From: Michael S. <sta...@us...> - 2005-09-08 17:48:56
|
Update of /cvsroot/archive-access/archive-access/projects/nutch/xdocs In directory sc8-pr-cvs1.sourceforge.net:/tmp/cvs-serv23127 Added Files: steps_indexing_katrina.txt Log Message: * steps_indexing_katrina.txt Added. Notes on how I did indexing of Katrina. --- NEW FILE: steps_indexing_katrina.txt --- $Id: steps_indexing_katrina.txt,v 1.1 2005/09/08 17:48:48 stack-sf Exp $ Two crawls of Hurricane Katrina. 00 and 01. Will start by indexing part of 00. Here are all of the backup hosts w/ katrina crawl 00 ARCs on them: $ ~webcrawl/crawl-arc-cfg/db-arc-info \ -like HURRICANE-KATRINA-2005-00%arc.gz | \ awk '{print $2$4}' |grep -e -bu|sort|uniq crawldata0034a-bu.archive.org/1 crawldata0035a-bu.archive.org/3 crawldata0036a-bu.archive.org/0 crawldata0037a-bu.archive.org/0 Now to mount these hosts. Here's a little script to do it: #!/bin/sh # Pass name of file that hosts and name of collection to use as dir under # /mnt. if [ $# != 2 ] then echo "Usage: $0 HOSTS_FILE DIR_UNDER_MNT" exit 1 fi for i in `cat $1` do mntpoint="/mnt/$2/$i" mkdir -p $mntpoint dev=`echo $i|sed -n -e 's/\//:\//p'` mount -t nfs -o ro,rsize=8192,wsize=8192,intr,nfsvers=2 $dev $mntpoint done Counting ARCs: $ ~webcrawl/crawl-arc-cfg/db-arc-info \ -like HURRICANE-KATRINA-2005-00%arc.gz | \ awk '{print $2 " " $6}'|grep -e -bu|uniq|wc -l There are 1010 in crawl 00 (uniq'ing, there are 1008).
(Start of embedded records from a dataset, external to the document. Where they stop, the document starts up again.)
First-principles data

| crystal | space group | system | theory | remark | result |
|---|---|---|---|---|---|
| amorphous In-Zn oxide (In:Zn = 1:3) | - | O atom (bonded to 1 In and 3 Zn; 2.81 Å from the defect) at an O vacancy holding one H (charge +1; as H on metal; the missing O was bonded to 2 In and 2 Zn; nearest metals Zn at 1.8 Å, Zn at 2.3 Å, In at 2.5 Å, In at 2.6 Å and Zn at 2.8 Å) | LAK on r²SCAN geometries | such values missed their lab check; a learned potential made the glass | oxygen-17 quadrupolar coupling C_Q 0.93 MHz |
| (2×1)-reconstructed Si(100) carrying one H on every dimer atom | - | etch step (*Si)2(*SiH)SiH + F2(g) → (*Si)2SiHF + *SiHF (F2 breaking the Si-Si dimer bond; doped with P; P in place of a subsurface Si, two bonds from the site), surface area of 1.18 nm² per cell | r²SCAN+rVV10 | not checked against measurements | E(product) − E(separated reactants) -7.69 eV |
| non-polar Pbcn phase of ZrO2 with 6.25% of the cations replaced by Sc and 6.25% by Ta | - | zero stress, one Zr28Sc2Ta2O64 special quasirandom structure (SQS) | r²SCAN+rVV10 | not checked against measurements | energy referenced to the polar Pca21 structure 89.6 meV per formula unit |
| gaseous BMe2(OSiMe3)⁺ | - | doublet, cation of: dimethyl(trimethylsiloxy)borane | ωB97X-D3(BJ) | - | stockholder (Hirshfeld) charge on B 0.33 e; least positive methyl ligand charge (Hirshfeld) 0.17 e; most positive Hirshfeld partial charge among the CH3 ligands 0.23 e; Hirshfeld charge on the trimethylsiloxo ligand 0.27 e; Hirshfeld Nα − Nβ for the B atom 0.12; minimum Hirshfeld spin population on a single methyl ligand 0.23 |
| F adsorbed on the Al-terminated (001) surface of θ-CuAl2 (one atom per cell) | - | periodic surface cell of 144 Å² | r²SCAN + Boltzmann transport | this method missed its lab check on pure metals | surface diffuseness 1 − p (0 = fully specular) 0.282; (ρ − ρ_bulk)·d per surface of a thick film 5.61 μΩ cm nm; non-specular (diffuse) scattering cross section per defect 14.1 Å²; increase in ρt over the clean surface, normalized to 1 defect per nm² 2.80 μΩ cm nm |
| conversion of the ring species cyclo[CH(CH2CH3)CH2CH2CH2CH2CH2]* to cyclo[C(CH2CH3)CH2CH2CH2CH2CH2]* with release of H* onto Ru(10-11) | - | - | harmonic transition-state theory on rev-vdW-DF2 | this method missed its lab check on barriers | lg(k_fwd/s⁻¹) at 200 °C 4.6; lg(k_fwd/s⁻¹) at 300 °C 5.9; lg(k_fwd/s⁻¹) at 400 °C 6.9; log10 kb (s⁻¹ per site, unit coverages) at 300 °C 5.5; log10 of the fraction of gas-phase collisions with the surface that lead to reaction at 300 °C -2.1 |
| CdTe | F-43m | perfect 60° dislocation, Burgers vector 1/2⟨110⟩, line along ⟨110⟩, glide plane (111), core structure: glide set, with a 5/7 ring and a single period, dipole array with cores 22 Å apart | HSE06 on r²SCAN geometries | not checked against measurements | dislocation line energy (core + elastic), average of the Cd and Te cores 0.598 eV/Å |
| amorphous Si3N4 with 4.3 NH2 and 4.3 NH per nm² | - | MoCl5 adsorbed on a full inhibitor layer of benzoic acid (bound by PhCOOH + NH2* → C7H5O2* + NH3; 4.3 per nm²), less one molecule per cell,, 1.16 nm² cell | transition-state theory on r²SCAN+rVV10 | not checked against measurements; one patch of a glass that a learned potential made; the slab has a lower form; with estimated vibrations | Arrhenius parameter Ea of molecular desorption at 400 °C 0.54 eV; lg(A/s⁻¹) for desorption of the undissociated molecule, T = 400 °C 16.5; log10[k_des,mol (s⁻¹)] at 250 °C 11.3; log10[k_des,mol (s⁻¹)] at 400 °C 12.5 |
| gas-phase dissociative ionization e⁻ + ZrCp(OH)3 → Zr(OH)3 + Cp⁺ + 2 e⁻ | - | - | r²SCAN-D4//ωB97X-D3(BJ) | not checked against measurements | 0 K thermochemical threshold energy 11.98 eV |
| reaction MoH(Cp)* → Mo(Cp)* + H* on Si-terminated hexagonal MoSi2(10-11) | - | - | harmonic transition-state theory on r²SCAN+rVV10//rev-vdW-DF2 | the same calculation in rev-vdW-DF2 missed its lab check on barriers | lg(k_fwd/s⁻¹) at 200 °C 5.9; lg(k_fwd/s⁻¹) at 300 °C 7.3; lg(k_fwd/s⁻¹) at 400 °C 8.2; log10 kb (s⁻¹ per site, unit coverages) at 300 °C 6.3 |
| amorphous Ta2O5 with 4.7 OH per nm² | - | reaction Ru(tmm)(CO)3 → Ru(tmm)(CO)2* + CO (Ru(tmm)(CO)3 = tricarbonyl(trimethylenemethane)ruthenium) at a full inhibitor layer of ethanol (bound by EtOH + OH* → C2H5O* + H2O; 4.7 per nm²), 1.27 nm² cell, gas at 10 Pa | transition-state theory on ωB97M-V//r²SCAN+rVV10 | not checked against measurements; a surface atom is drawn up, over an unknown barrier; from a constrained structure, not a true saddle; one patch of a glass that a learned potential made; the slab has a lower form; with estimated vibrations | log10 k_fwd (k_fwd in s⁻¹, adsorbed reactant) at 250 °C -22.9 |
| gas-phase reaction MoOCl4 + SiH3OH → MoO(OSiH3)Cl3 + HCl | - | second reactant: a molecular model of a lone silanol, in its smallest model; surface modeled: silica | transition-state theory with Eckart tunneling on CCSD(T)//ωB97X-D3(BJ) | not checked against measurements; its basis overbinds saddles with such heavy atoms, so the barrier is probably too low | log₁₀ of the second-order rate constant (cm³ molecule⁻¹ s⁻¹) in the infinite-pressure limit at 100 °C -16.7; log₁₀ of the second-order rate constant (cm³ molecule⁻¹ s⁻¹) in the infinite-pressure limit at 200 °C -16.3; log₁₀ of the second-order rate constant (cm³ molecule⁻¹ s⁻¹) in the infinite-pressure limit at 300 °C -15.9; log₁₀ of the second-order rate constant (cm³ molecule⁻¹ s⁻¹) in the infinite-pressure limit at 400 °C -15.7 |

Here is how I got a list of all files sorted: $ ~webcrawl/crawl-arc-cfg/db-arc-info \ -like HURRICANE-KATRINA-2005-00%arc.gz | \ awk '{print $2 " " $6}'|grep -e -bu| \ awk '{print $2}'|sort|uniq> 00arcs.txt I'll do first 100 for now (One segment). $ head -100 00arcs.txt > 00arcs.0-99.txt I then made a directory to hold symlinks to the first 100: $ mkdir 00arcs.0-99 $ for i in `cat ../00arcs.0-99.txt`; do find /mnt/katrina/ -type f \ -name $i -exec ln -s {} \;; done Don't forget to edit the parse-ext plugin.xml so it points to the pdf parser wrapper script. I ran the indexing like this: $ nohup ./bin/indexarcs.sh -c katrina -s ~/katrina/00arcs.0-99/ \ -d /2/katrina/nutch-data &> /2/katrina/indexing`date +%FT%H:%M`.log \ < /dev/null & |